Interception and modification of existing legal data for the SB to pass the CC’s authentication procedure may be targeted by the attacker as well. In such a situation, the attacker is expected to build a useable authentication message using a useable secret parameter to meet the SGMA. Therefore, to achieve this, it is important for the attacker to get rid of the ID shadow’s function of the SB and to understand the unknown parameter (p_j). The attacker finds it quite hard to determine this parameter (secret parameter p_j) as its insertion into the SB is done in its offline mode, while the α_j value is random and is utilized only one time. Contrary to this, the attacker may disguise attempts as the CC to acquire the benefits. If this happens to be the case, then the attacker is required to create a valid message of authentication and to equally understand the random value (α_j; β_j) and the secret parameter p_j. In doing this, the proposed scheme will be able to offer resistance against forgery attacks.

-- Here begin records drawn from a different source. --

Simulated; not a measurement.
{"formula": "Fr2TlAuCl6", "space_group": "Fm-3m", "property": "orbital make-up of the electronic states", "method": {"name": "r²SCAN+rVV10, with Löwdin's projections of the states", "program": "our DFT code", "known_error": "In our tests on 61 crystals, our DFT code and VASP agreed within 0.05 eV on a centre and 1 point on a share nine times in ten, but another choice of orbitals often changes a share by 10 to 60% of itself, and typically moves a centre by 0.1 eV, or by 0.3 for an early metal's d and 0.7 for a metal's p."}, "notes": ["Our DFT code projects the states on free atoms' orbitals, made orthogonal by Löwdin's method, and our own script averages over energy, so counts and shares are approximate.", "A shell's centre is the mean energy of the middle 80% of its filled states, over all its element's atoms, and its marks are the means around their 10% and 90% points. Its count includes its share of the bonds, so a formally empty shell has one too.", "Energies are from the Fermi level, and states are counted down to −12 eV, or −17 for Tl 6s, Tl 6p and Cl 3p. A shell may have gaps between its marks, so its centre is a mean and needn't be a level. Weight in a distant band can pull a mark far out, and the centre too.", "Densities of states are of both spins, and are converged to about 5%, except beside narrow peaks and in dips. Those at the Fermi level are averaged over about 0.1 eV, so beside a steep edge they take in its tail.", "The empty d shell of Fr isn't projected on, though those of Ca, Sr and Ba are. So the other atoms' figures take in part of that weight, and can read up to about a fifth higher than they would beside one of those three.", "The rest of the states lies in shells that aren't named, such as most elements' outer s, or in no orbital, as between the atoms. Most metals' empty p shells aren't projected on, so their neighbours' counts and shares take in part of that weight.", "These states are calculated without spin–orbit coupling, which would split Au 5d and Tl 6p.", "The remaining notes are on the crystal's structure and ground state.", "Nearly all the compounds of Fr from which the hull is built are copies of like elements' compounds, so a missing competing phase is likelier than usual."], "caution": "The crystal's structure or ground state is in some doubt; see the notes after the results.", "structure": {"cell": {"a": 10.574}, "sites": [["Fr", "8c", 0.25, 0.25, 0.25], ["Tl", "4a", 0, 0, 0], ["Au", "4b", 0.5, 0.5, 0.5], ["Cl", "24e", 0.2549, 0, 0]], "relaxed_in": "r²SCAN+rVV10", "starting_structure": "a guess, made by putting other elements into another crystal's structure, with its cell estimated from like compounds, by learned potentials and a fit to DFT's volumes"}, "values": {"filled_shells": {"Tl 6s": {"electrons_per_atom": 1.3, "centre_eV": -5.37, "lower_mark_eV": -10.1, "upper_mark_eV": -1.1}, "Tl 6p": {"electrons_per_atom": 1.2, "centre_eV": null, "lower_mark_eV": null, "upper_mark_eV": -1.7}, "Au 5d": {"electrons_per_atom": 9.5, "centre_eV": -3.07, "lower_mark_eV": -4.8, "upper_mark_eV": -1.0}, "Cl 3p": {"electrons_per_atom": 5.5, "centre_eV": -2.81, "lower_mark_eV": -5.2, "upper_mark_eV": -1.7}}, "states_at_the_fermi_level_per_eV_per_atom": 0.27, "mean_states_per_eV_per_atom_in_ranges_from_the_fermi_level": {"−1.5 to 0 eV": 0.22, "−0.3 to 0 eV": 0.29, "0 to 0.3 eV": 0.12, "0 to 1.5 eV": 0.1}, "shares_at_the_fermi_level_percent": {"Cl 3p": 53, "Au 5d": 37, "Tl 6s": 3, "Tl 6p": 1, "the rest": 5}, "states_at_the_fermi_level_per_eV_per_atom_of_its_element": {"Tl 6s": 0.091, "Tl 6p": 0.04, "Au 5d": 1.03, "Cl 3p": 0.24}}, "ground_state": {"method": "r²SCAN+rVV10", "program": "our DFT code", "energy_above_hull_meV_per_atom": 49, "magnetic_order": "none"}, "notes_on_the_results": {"notes": ["Part of Tl 6p lies far down, among the s bands, which pull its lower mark down to −15.2 eV, and can pull its centre too, which comes out at −7.85 eV, so neither is given as a value.", "Within 1.5 eV of the Fermi level the density of states, per eV and atom and averaged over about 0.1 eV, is highest (0.38) at −0.45 eV. It stays above half of that from −0.62 to +0.08 eV. Within 1.5 eV of the Fermi level it is lowest (0.069) at +0.25 eV.", "The remaining notes are on the crystal's structure and ground state.", "In our runs, under 1% of the halogen-rich crystals that began from a measured structure were metals without moments. So the real crystal may distort, split its valences or take moments, and have a gap, though HSE06 seldom opened one in such a metal's own structure."]}, "run_times": {"this_property": ["Our DFT code, r²SCAN+rVV10 single point with density of states (10 atoms, 6×6×6 k-mesh, 11×11×11 k-mesh for the density of states): 18 s on 16 vCPUs (Intel Xeon)."]}}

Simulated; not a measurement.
{"formula": "BiIn2GaS6", "space_group": "P2_1/m", "property": "point defect", "of": {"defect": "interstitial H"}, "method": {"name": "HSE06 supercell at one k-point, with the atoms held where r²SCAN+rVV10 left them after a search in PBEsol, and corrected for its size", "program": "VASP 6.6.1, with our DFT code for the band gap and the permittivities, and pydefect 0.10.1 for the correction", "known_error": "Hydrogen's levels were 0.09 eV from measured ones on average in eight semiconductors."}, "notes": ["Charges from +1 to −1 were calculated, in a supercell of 60 atoms whose images lie 11.2 Å apart. There, at one mean-value k-point, away from Γ, VASP relaxed eleven defect structures with PBEsol, and then, with r²SCAN+rVV10, the best at each charge that the defect held. A relaxation stops, often at its first step in the second functional, once it is predicted to gain under 4 meV more in the first or 8 meV in the second, and that gain is counted. One that runs out of steps may have up to 50 meV left. The size correction (after Kumagai and Oba) uses a static permittivity of 13 to 25 by axis.", "Only its likeliest places were calculated, so a lower one may have been missed. Only the nearest neighbours are listed, so longer bonds may be left out.", "In such a compound of Bi, HSE06's gap may be too wide as well as too narrow, and the levels' depths err with it.", "The remaining notes are on the crystal's structure and ground state.", "Without spin–orbit coupling, the gap in r²SCAN+rVV10 of a compound of Pb, Bi or Po can be far wider than the real one, as it is in PbTe and Bi₂Te₃.", "With spin–orbit coupling a gap in r²SCAN+rVV10 is usually too narrow, so it needn't be nearer the real one than the gap without."], "values": {"host_band_gap_eV": 2.72, "stable_charges": [1, -1], "transition_levels": [{"charges": "+1/-1", "above_valence_band_eV": 1.96, "below_conduction_band_eV": 0.76}]}, "structure": {"cell": {"a": 11.186, "b": 3.8, "c": 12.283, "beta": 116.81}, "sites": [["Bi", "2e", 0.0936, 0.25, 0.388], ["In", "2e", 0.2401, 0.25, 0.7764], ["In", "2e", 0.4498, 0.25, 0.3563], ["Ga", "2e", 0.6666, 0.25, 0.9058], ["S", "2e", 0.0109, 0.25, 0.7803], ["S", "2e", 0.2381, 0.25, 0.1309], ["S", "2e", 0.4584, 0.25, 0.7336], ["S", "2e", 0.6418, 0.25, 0.0769], ["S", "2e", 0.656, 0.25, 0.5688], ["S", "2e", 0.8593, 0.25, 0.396]], "relaxed_in": "r²SCAN+rVV10", "starting_structure": "a calculated one from the Materials Project"}, "ground_state": {"method": "r²SCAN+rVV10", "program": "our DFT code", "energy_above_hull_meV_per_atom": 0, "magnetic_order": "none"}, "notes_on_the_results": {"notes": ["VASP then ran HSE06 on three of the defect's structures and on the perfect cell, with the atoms held. Those are the states that were stable in r²SCAN or might become so, and the hybrid hasn't tested any other charge. The valence-band top is the perfect cell's highest level, moved by r²SCAN's step from its k-point to the true top, and the gap of 2.7 eV is HSE06's by our DFT code. These values leave out spin–orbit coupling, which narrows the ground state's gap by 0.31 eV.", "As the Fermi level rises through the gap, the defect's charge goes from +1 to −1. (+1/−1) lies 1.96 eV above the valence-band top and 0.76 eV below the conduction-band bottom. It takes more than one electron at once (negative U), and there the charge 0 lies 0.62 eV higher.", "Counting from the valence-band top, the study from r²SCAN+rVV10's energies, in the same gap, has (+1/−1) at 1.87 eV.", "At a charge of +1, it has 1 S at 1.37 Å. At a charge of −1, it has 1 Ga at 1.53 Å, and one Ga atom has moved 1.3 Å towards it."]}, "run_times": {"this_property": ["Our DFT code, r²SCAN single point, 2 runs (20 atoms): 8 s (24 k-points) and 22 s (84 k-points) on 4 vCPUs (AMD EPYC 9R45).", "Our DFT code, r²SCAN single point with band energies, 5 runs (20 atoms): from 17 s (24 k-points, bands at 45 k-points) to 27 s (24 k-points, bands at 57 k-points) on 4 vCPUs, summing to 1.8 min.", "Our DFT code, HSE06 single point with band energies (20 atoms, 20 k-points, bands at 5 k-points): 2.4 min on 32 vCPUs (AMD EPYC).", "Our DFT code, r²SCAN DFPT Γ-point phonons, permittivity and Born charges with their ground state (20 atoms, 40 k-points, further k-points of its own for the field's response): 2.2 min on 16 vCPUs (Intel Xeon).", "pydefect, finite-size charge corrections, 16 runs: 2 to 3 s each on 4 vCPUs, summing to 35 s.", "Its runs, timed or not, include those on the perfect crystal, and the semilocal search for the defect's structures."]}}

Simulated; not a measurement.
{"formula": "BaAu4Ge12", "space_group": "Im-3", "property": "orbital make-up of the electronic states", "method": {"name": "r²SCAN, with Löwdin's projections of the states", "program": "our DFT code", "known_error": "In our tests on 61 crystals, our DFT code and VASP agreed within 0.05 eV on a centre and 1 point on a share nine times in ten, but another choice of orbitals often changes a share by 10 to 60% of itself, and typically moves a centre by 0.1 eV, or by 0.3 for an early metal's d and 0.7 for a metal's p."}, "notes": ["Our DFT code projects the states on free atoms' orbitals, made orthogonal by Löwdin's method, and our own script averages over energy, so counts and shares are approximate.", "A shell's centre is the mean energy of the middle 80% of its filled states, over all its element's atoms, and its marks are the means around their 10% and 90% points. Its count includes its share of the bonds, so a formally empty shell has one too.", "Energies are from the Fermi level, and states are counted down to −12 eV, or −17 for Ba 5p, Ge 4s and Ge 4p. A shell may have gaps between its marks, so its centre is a mean and needn't be a level. Weight in a distant band can pull a mark far out, and the centre too.", "Densities of states are of both spins, and are converged to about 5%, except beside narrow peaks and in dips. Those at the Fermi level are averaged over about 0.1 eV, so beside a steep edge they take in its tail.", "The rest of the states lies in shells that aren't named, such as most elements' outer s, or in no orbital, as between the atoms. Most metals' empty p shells aren't projected on, so their neighbours' counts and shares take in part of that weight.", "The empty d shell of Ba is projected on for the shares, and not for the counts.", "The d shell of Ba is wide enough to take in part of the neighbours' states, so its weight at the Fermi level can be too high.", "These states are calculated without spin–orbit coupling, which would split Au 5d and Ba 5p."], "values": {"filled_shells": {"Ba 5p": {"electrons_per_atom": 5.9, "centre_eV": -13.58, "lower_mark_eV": -13.6, "upper_mark_eV": -12.3}, "Au 5d": {"electrons_per_atom": 9.4, "centre_eV": -5.49, "lower_mark_eV": -7.0, "upper_mark_eV": -4.2}, "Ge 4s": {"electrons_per_atom": 1.5, "centre_eV": -8.24, "lower_mark_eV": -11.3, "upper_mark_eV": -2.9}, "Ge 4p": {"electrons_per_atom": 2.7, "centre_eV": -3.2, "lower_mark_eV": -8.4, "upper_mark_eV": -0.5}}, "states_at_the_fermi_level_per_eV_per_atom": 0.24, "mean_states_per_eV_per_atom_in_ranges_from_the_fermi_level": {"−1.5 to 0 eV": 0.46, "−0.3 to 0 eV": 0.36, "0 to 0.3 eV": 0.13, "0 to 1.5 eV": 0.22}, "shares_at_the_fermi_level_percent": {"Ge 4p": 85, "Ge 4s": 5, "Ba 5d": 3, "Au 5d": 2, "the rest": 6}, "states_at_the_fermi_level_per_eV_per_atom_of_its_element": {"Ba 5d": 0.1, "Au 5d": 0.022, "Ge 4s": 0.015, "Ge 4p": 0.28}}, "structure": {"cell": {"a": 8.849}, "sites": [["Ba", "2a", 0, 0, 0], ["Au", "8c", 0.25, 0.25, 0.25], ["Ge", "24g", 0, 0.1469, 0.3608]], "relaxed_in": "r²SCAN", "starting_structure": "a calculated one from the Alexandria database"}, "ground_state": {"method": "r²SCAN", "program": "our DFT code", "energy_above_hull_meV_per_atom": 58, "magnetic_order": "none"}, "notes_on_the_results": {"notes": ["Within 1.5 eV of the Fermi level the density of states, per eV and atom and averaged over about 0.1 eV, is highest (0.54) at −0.85 eV. Within 1.5 eV of the Fermi level it is lowest (0.10) at +0.15 eV."]}, "run_times": {"this_property": ["Our DFT code, r²SCAN single point with density of states, 2 runs (17 atoms, 6×6×6 k-mesh, 11×11×11 k-mesh for the density of states): 38 to 40 s each on 16 vCPUs (Intel Xeon).", "Of these, the runs added for the analysis of the shells (methods run: r²SCAN) used 10 vCPU-minutes.", "Of these, the runs added for the analysis of the Fermi level (methods run: r²SCAN) used 11 vCPU-minutes.", "A calculation may also rest on runs that weren't added for it."]}}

6.3. Sustaining Mutual Authentication

In the present proposal, the SB is authenticated by the CC via having the random value α_j and the ID shadow’s hash function of the SS verified in the message of authentication, where a genuine SB creates a valid message of authentication. Nonetheless, a random value of α_j is considered in the authentication of the SS by the CC, where this value is computed from IDsbw_j (α_j = IDsbw_j ⊕ IDsb_j). The resulting hash is OHsb_j = h (IDsbw_j || α_j) and is expected to correspond to the ID shadow’s hash function of the SB in the message of authentication OHsb_j = Hsb_j. On the other hand, the CC’s legitimacy can be authenticated by the SB using the random values of β_j and α_j, as well as the hash value Hcc_j = h (IDccw_c|| α_j || β_j), which are expected to correspond to the resulting hash value of OHcc_j. By doing this, the proposed scheme suits the mutual authentication property.

6.4. Supporting Anonymity Authentication

For the proposed design, both the random values (α_j; β_j) and the secure number p_j may offer solution issues like intractability and anonymity, nonetheless, the idea that the secure number p is integrated into the SB while being in offline status. For this study, this concept is considered during the ID shadow’s encryption and decryption. The ID shadow is used in hiding the one-time random value (α_j; β_j), whereby a secret parameter p_j is considered for encrypting it. Authentication is achieved as a courtesy of this random value; therefore, the scheme in the present study promotes anonymous authentication. Nonetheless, while executing the process of anonymous authentication in the present study, the parameters in the authentication message are not allowed to be sent at one time. For the purposes of acquiring PAE (Privacy Against Eavesdroppers), it is imperative to employ an effective approach such as the proposed scheme.

7. Conclusions

The SG is likely to be the most reasonable key for forthcoming energy problems. With proper security, the SG can play a vital role in solving these energy management issues. The security and privacy of communication between the SB and the CC are important to prevent partial system outages that may lead to large-scale blackouts, damage of the electrical equipment or serious consequences in the power grid. Pursuing higher security by sacrificing communication and computation costs is unfair to the utility. The main contributions of this paper are highlighted as follows: Firstly, the authentication between the CC and the SBs in SG is introduced in this paper, which is presently missing in the literature of this field. Second, in the field of performance, a lightweight authentication scheme for SG communication using the crypto hash function with masked identity, as well as symmetric cryptography for various exchanges, is proposed. Third, upon its comparison with other schemes, the proposed scheme is the best regarding the computation and communication costs. For future work, the proposed scheme can be injected to the REF542plus controller using manufacturing software such as CAN Open digital fieldbus, which can be applied by the help of ABB switchgear companies. Thus, the suggested scheme can be appropriate for real-time SG applications. Therefore, the importance of this article is that the proposed scheme can provide a suitable industry-security level with low computation and communication costs.